Porphyry believed that it was not only wrong to kill animals for their sake, it also interfered with the philosopher's ability to become like that of God, to be holy and just.

'Moreover, we ought to make only those sacrifices by which we hurt no-one, for sacrifice more than anything else, must be harmless to everyone. If someone says that God gave us animals, no less than crops, for our use, the answer is that when animals are sacrificed some harm is done to them, in that they are deprived of soul' (2.12.3).

God, on the other hand, does no harm to anything. 'The Greater in the universe is altogether harmless, and itself by its power safeguards all, does good to all, and lacks nothing; whereas we are harmless to all by being just, but by being mortal we lack necessities' (3.26.11).

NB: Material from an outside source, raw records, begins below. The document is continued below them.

Cu 1.262 1.262 11.336
Cu 0 0 13.122
Cu 1.262 1.262 14.908
Cu 0 0 16.692
Cu 1.262 1.262 18.478
Cu 0 0 20.264
Cu 1.262 1.262 22.052
Cu 0 0 23.846
Cu 1.262 1.262 25.577

A slab (13 Cu atoms), relaxed in PBEsol:
13
Lattice="2.524 0 0 0 2.524 0 0 0 33.4" pbc="T T F"
Cu 0 0 6.031
Cu 1.262 1.262 7.763
Cu 0 0 9.556
Cu 1.262 1.262 11.344
Cu 0 0 13.13
Cu 1.262 1.262 14.916
Cu 0 0 16.7
Cu 1.262 1.262 18.484
Cu 0 0 20.27
Cu 1.262 1.262 22.056
Cu 0 0 23.844
Cu 1.262 1.262 25.637
Cu 0 0 27.369

A slab (14 Cu atoms), relaxed in PBEsol:
14
Lattice="2.524 0 0 0 2.524 0 0 0 35.2" pbc="T T F"
Cu 0 0 6.04
Cu 1.262 1.262 7.772
Cu 0 0 9.563
Cu 1.262 1.262 11.351
Cu 0 0 13.136
Cu 1.262 1.262 14.922
Cu 0 0 16.707
Cu 1.262 1.262 18.493
Cu 0 0 20.278
Cu 1.262 1.262 22.064
Cu 0 0 23.849
Cu 1.262 1.262 25.637
Cu 0 0 27.428
Cu 1.262 1.262 29.16

A slab (15 Cu atoms), relaxed in PBEsol:
15
Lattice="2.524 0 0 0 2.524 0 0 0 37" pbc="T T F"
Cu 0 0 6.045
Cu 1.262 1.262 7.777
Cu 0 0 9.57
Cu 1.262 1.262 11.357
Cu 0 0 13.143
Cu 1.262 1.262 14.929
Cu 0 0 16.714
Cu 1.262 1.262 18.5
Cu 0 0 20.286
Cu 1.262 1.262 22.071
Cu 0 0 23.857
Cu 1.262 1.262 25.643
Cu 0 0 27.43
Cu 1.262 1.262 29.223
Cu 0 0 30.955

A slab (22 Cu atoms), relaxed in PBEsol:
22
Lattice="3.5695 0 0 0 5.6439 0 0 0 23.9" pbc="T T F"
Cu 0.892 4.839 6.161
Cu 2.677 0.844 6.666
Cu 0.892 2.529 7.145
Cu 2.677 4.197 7.676
Cu 0.892 0.302 8.301
Cu 2.677 2.002 8.854
Cu 0.892 3.682 9.404
Cu 2.677 5.362 9.968
Cu 0.892 1.416 10.542
Cu 2.677 3.108 11.104
Cu 0.892 4.8 11.667
Cu 2.677 0.844 12.233
Cu 0.892 2.535 12.796
Cu 2.677 4.228 13.358
Cu 0.892 0.282 13.932
Cu 2.677 1.962 14.496
Cu 0.892 3.642 15.046
Cu 2.677 5.342 15.599
Cu 0.892 1.447 16.224
Cu 2.677 3.114 16.755
Cu 0.892 4.8 17.234
Cu 2.677 0.805 17.739

A slab (40 Cu atoms), relaxed in PBEsol:
40
Lattice="3.5695 0 0 1.7848 7.3587 0 0 0 28.9" pbc="T T F"
Cu 0.892 3.078 6.139
Cu 2.677 4.764 6.529
Cu 4.462 6.476 6.927
Cu 0.892 0.839 7.281
Cu 2.677 2.545 7.699
Cu 4.462 4.328 8.198
Cu 2.677 6.076 8.616
Cu 2.677 0.439 9.028
Cu 0.892 2.155 9.459
Cu 2.677 3.882 9.903
Cu 4.462 5.62 10.342
Cu 2.677 7.354 10.771
Cu 2.677 1.723 11.2
Cu 0.892 3.455 11.636
Cu 2.677 5.189 12.07
Cu 4.462 6.922 12.501
Cu 0.892 1.296 12.935
Cu 2.677 3.03 13.364
Cu 4.462 4.762 13.802
Cu 2.677 6.493 14.235
Cu 2.677 0.866 14.665
Cu 0.892 2.596 15.098
Cu 2.677 4.329 15.536
Cu 4.462 6.063 15.965
Cu 0.892 0.436 16.399
Cu 2.677 2.17 16.83
Cu 4.462 3.904 17.264
Cu 2.677 5.636 17.7
Cu 2.677 0.005 18.129
Cu 0.892 1.739 18.558
Cu 2.677 3.477 18.997
Cu 4.462 5.203 19.441
Cu 2.677 6.92 19.872
Cu 2.677 1.283 20.284
Cu 0.892 3.031 20.702
Cu 2.677 4.814 21.201
Cu 4.462 6.52 21.619
Cu 0.892 0.883 21.973
Cu 2.677 2.595 22.371
Cu 4.462 4.281 22.761

A slab (29 Cu atoms), relaxed in PBEsol:
29
Lattice="3.5695 0 0 1.7848 7.3587 0 0 0 24.1" pbc="T T F"
Cu 3.569 5.247 6.124
Cu 1.785 6.931 6.519
Cu 1.785 1.285 6.906
Cu 3.57 3.007 7.255
Cu 1.785 4.712 7.679
Cu 3.57 6.5 8.18
Cu 3.57 0.892 8.601
Cu 1.785 2.607 9.008
Cu 3.57 4.322 9.436
Cu 1.785 6.053 9.882
Cu 1.785 0.432 10.326
Cu 3.57 2.166 10.758
Cu 1.785 3.891 11.174
Cu 3.57 5.62 11.613
Cu 0 0 12.05
Cu 1.785 1.738 12.487
Cu 3.57 3.468 12.926
Cu 1.785 5.192 13.342
Cu 3.569 6.926 13.774
Cu 3.57 1.306 14.218
Cu 1.785 3.036 14.664
Cu 3.57 4.752 15.092
Cu 1.785 6.466 15.499
Cu 1.785 0.859 15.92
Cu 3.57 2.647 16.421
Cu 1.785 4.352 16.845
Cu 3.57 6.074 17.194
Cu 3.57 0.428 17.581
Cu 1.785 2.112 17.976

A slab (50 Cu atoms), relaxed in PBEsol:
50
Lattice="3.5695 0 0 0 9.1005 0 0 0 29.2" pbc="T T F"
Cu 0.892 2.696 6.156
Cu 2.677 4.4 6.467
Cu 0.892 6.126 6.785
Cu 2.677 7.864 7.107
Cu 0.892 0.511 7.393
Cu 2.677 2.231 7.732
Cu 0.892 4.039 8.152
Cu 2.677 5.802 8.496
Cu 0.892 7.551 8.818
Cu 2.677 0.186 9.15
Cu 0.892 1.927 9.514
Cu 2.677 3.673 9.874
Cu 0.892 5.437 10.237
Cu 2.677 7.188 10.584
Cu 0.892 8.928 10.924
Cu 2.677 1.568 11.265
Cu 0.892 3.324 11.629
Cu 2.677 5.075 11.982
Cu 0.892 6.826 12.335
Cu 2.677 8.576 12.678
Cu 0.892 1.222 13.021
Cu 2.677 2.97 13.367
Cu 0.892 4.725 13.726
Cu 2.677 6.477 14.081
Cu 0.892 8.226 14.424
Cu 2.677 0.875 14.776
Cu 0.892 2.623 15.119
Cu 2.677 4.375 15.474
Cu 0.892 6.13 15.833
Cu 2.677 7.878 16.179
Cu 0.892 0.524 16.522
Cu 2.677 2.275 16.865
Cu 0.892 4.026 17.218
Cu 2.677 5.776 17.571
Relaxed structures: InGaAl2N4

Biaxial strain was applied to InGaAl2N4 in the (11-20) plane. Positive strain is tensile. Indices refer to the conventional cell of the ordered crystal (P3m1). The atoms and the rest of the lattice relaxed, so that the only stress is the imposed one.

InGaAl2N4 (P3m1), relaxed in PBEsol (Quantum ESPRESSO):
{"group": "P3m1", "cell": {"a": 3.223, "c": 21.13}, "sites": [["Al", "1b", "1/3", "2/3", 0.1252], ["Al", "1b", "1/3", "2/3", 0.3861], ["Al", "1b", "1/3", "2/3", 0.6251], ["Al", "1b", "1/3", "2/3", 0.8643], ["Ga", "1a", 0, 0, 0.5051], ["Ga", "1a", 0, 0, 0.7443], ["In", "1a", 0, 0, 0.2547], ["In", "1a", 0, 0, 0.9938], ["N", "1a", 0, 0, 0.1517], ["N", "1a", 0, 0, 0.4127], ["N", "1a", 0, 0, 0.6518], ["N", "1a", 0, 0, 0.8908], ["N", "1b", "1/3", "2/3", 0.0367], ["N", "1b", "1/3", "2/3", 0.2975], ["N", "1b", "1/3", "2/3", 0.5356], ["N", "1b", "1/3", "2/3", 0.7747]]}

InGaAl2N4 (P3m1), -1% biaxial strain in the (11-20) plane, relaxed in PBEsol (Quantum ESPRESSO):
{"group": "Cm", "cell": {"a": 5.526, "b": 3.246, "c": 20.919, "beta": 90.0}, "sites": [["Al", "2a", 0.0002, 0, 0.3864], ["Al", "2a", 0.0003, 0, 0.1254], ["Al", "2a", 0.0004, 0, 0.6253], ["Al", "2a", 0.0005, 0, 0.8644], ["Ga", "2a", 0.1662, 0.5, 0.5054], ["Ga", "2a", 0.1664, 0.5, 0.7444], ["In", "2a", 0.1654, 0.5, 0.2548], ["In", "2a", 0.1655, 0.5, 0.9939], ["N", "2a", 0.0018, 0, 0.5355], ["N", "2a", 0.002, 0, 0.7745], ["N", "2a", 0.002, 0, 0.2974], ["N", "2a", 0.0022, 0, 0.0364], ["N", "2a", 0.1649, 0.5, 0.4126], ["N", "2a", 0.1651, 0.5, 0.1515], ["N", "2a", 0.1651, 0.5, 0.6516], ["N", "2a", 0.1653, 0.5, 0.8905]]}

InGaAl2N4 (P3m1), +1% biaxial strain in the (11-20) plane, relaxed in PBEsol (Quantum ESPRESSO):
{"group": "Cm", "cell": {"a": 5.638, "b": 3.201, "c": 21.342, "beta": 90.0}, "sites": [["Al", "2a", 0.0002, 0, 0.8749], ["Al", "2a", 0.0002, 0, 0.6142], ["Al", "2a", 0.0003, 0, 0.3751], ["Al", "2a", 0.0004, 0, 0.1359], ["Ga", "2a", 0.3331, 0, 0.4952], ["Ga", "2a", 0.3331, 0, 0.2559], ["In", "2a", 0.3322, 0, 0.7454], ["In", "2a", 0.3322, 0, 0.0062], ["N", "2a", 0.0016, 0, 0.4642], ["N", "2a", 0.0017, 0, 0.2251], ["N", "2a", 0.0019, 0, 0.7024], ["N", "2a", 0.0019, 0, 0.9632], ["N", "2a", 0.3319, 0, 0.5872], ["N", "2a", 0.3319, 0, 0.8481], ["N", "2a", 0.332, 0, 0.348], ["N", "2a", 0.3321, 0, 0.109]]}

InGaAl2N4 (P3m1), +2% biaxial strain in the (11-20) plane, relaxed in PBEsol (Quantum ESPRESSO):
{"group": "Cm", "cell": {"a": 5.693, "b": 3.182, "c": 21.553, "beta": 90.0}, "sites": [["Al", "2a", 0.0004, 0, 0.6144], ["Al", "2a", 0.0005, 0, 0.8751], ["Al", "2a", 0.0005, 0, 0.3753], ["Al", "2a", 0.0006, 0, 0.136], ["Ga", "2a", 0.3327, 0, 0.4953], ["Ga", "2a", 0.3328, 0, 0.256], ["In", "2a", 0.3312, 0, 0.7455], ["In", "2a", 0.3313, 0, 0.0063], ["N", "2a", 0.0029, 0, 0.4641], ["N", "2a", 0.0031, 0, 0.2249], ["N", "2a", 0.0036, 0, 0.7023], ["N", "2a", 0.0037, 0, 0.9631], ["N", "2a", 0.3308, 0, 0.5871], ["N", "2a", 0.3309, 0, 0.848], ["N", "2a", 0.3309, 0, 0.3478], ["N", "2a", 0.331, 0, 0.1088]]}

InGaAl2N4 (P3m1), +2% biaxial strain in the (11-20) plane, other dimensions held, relaxed in PBEsol (Quantum ESPRESSO):
{"group": "Cm", "cell": {"a": 5.693, "b": 3.223, "c": 21.553, "beta": 90.0}, "sites": [["Al", "2a", 0.0002, 0, 0.8751], ["Al", "2a", 0.0002, 0, 0.1359], ["Al", "2a", 0.0003, 0, 0.6144], ["Al", "2a", 0.0003, 0, 0.3752], ["Ga", "2a", 0.3331, 0, 0.2559], ["Ga", "2a", 0.3331, 0, 0.4952], ["In", "2a", 0.332, 0, 0.006], ["In", "2a", 0.3321, 0, 0.7452], ["N", "2a", 0.0018, 0, 0.225], ["N", "2a", 0.0018, 0, 0.4642], ["N", "2a", 0.0022, 0, 0.9632], ["N", "2a", 0.0022, 0, 0.7025], ["N", "2a", 0.3318, 0, 0.8481], ["N", "2a", 0.3319, 0, 0.5872], ["N", "2a", 0.3319, 0, 0.1089], ["N", "2a", 0.3319, 0, 0.348]]}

According to Porphyry meat was also unhealthy for the body and the soul. 'Find me someone who is eager to live, as far as possible, in accordance with intellect and to be undistracted by the passions which affect the body, and let him demonstrate that meat-eating is easier to provide than dishes of fruits and vegetables; that meat is cheaper to prepare than inanimate food for which chefs are not needed at all; that compared with inanimate food, it is intrinsically pleasure-free and lighter on the digestion, and more quickly assimilated by the body than vegetables; that it is less provocative of desires and less conducive to obesity and robustness than a diet of inanimate food' (1.46.2).

It is important to note here that Porphyry was not against eating honey and drinking milk for the following reasons: 'As for taking what bees produce, it comes from our efforts, so it is proper that the profit should also be shared: the bees collect honey from the plants, but we look after the bees. So we must share it out in such a way that they suffer no harm, and what they cannot use, but we can, is in a way their payment to us' (2.13.2). Porphyry had this to say about milk. 'But taking necessities does not harm...sheep, when we shall rather benefit them by shearing them and shall share their milk when providing them with our care' (3.27.12).

Clearly, Porphyry was not vegan in the sense that we would speak of someone as being vegan today. However what is extraordinary about him (and indeed other philosophers such as Pythagoras and Plutarch), is that he abstained from the unnecessary killing and eating of animals because he believed in the worth of other beings other than the human and endeavoured to try to live a life that did the least harm.

"Pierre Courcelle concluded that, although On Abstinence probably survived only in the Greek East, Porphyry's works on the soul and on Aristotelian logic made him the most important representative of Greek philosophy in the west: 'the master of western thought' " (Clark 2000 :5).

REFERENCE

Porphyry. On Abstinence from Killing Animals. Trans. Gillian Clark. London, Duckworth, 2000.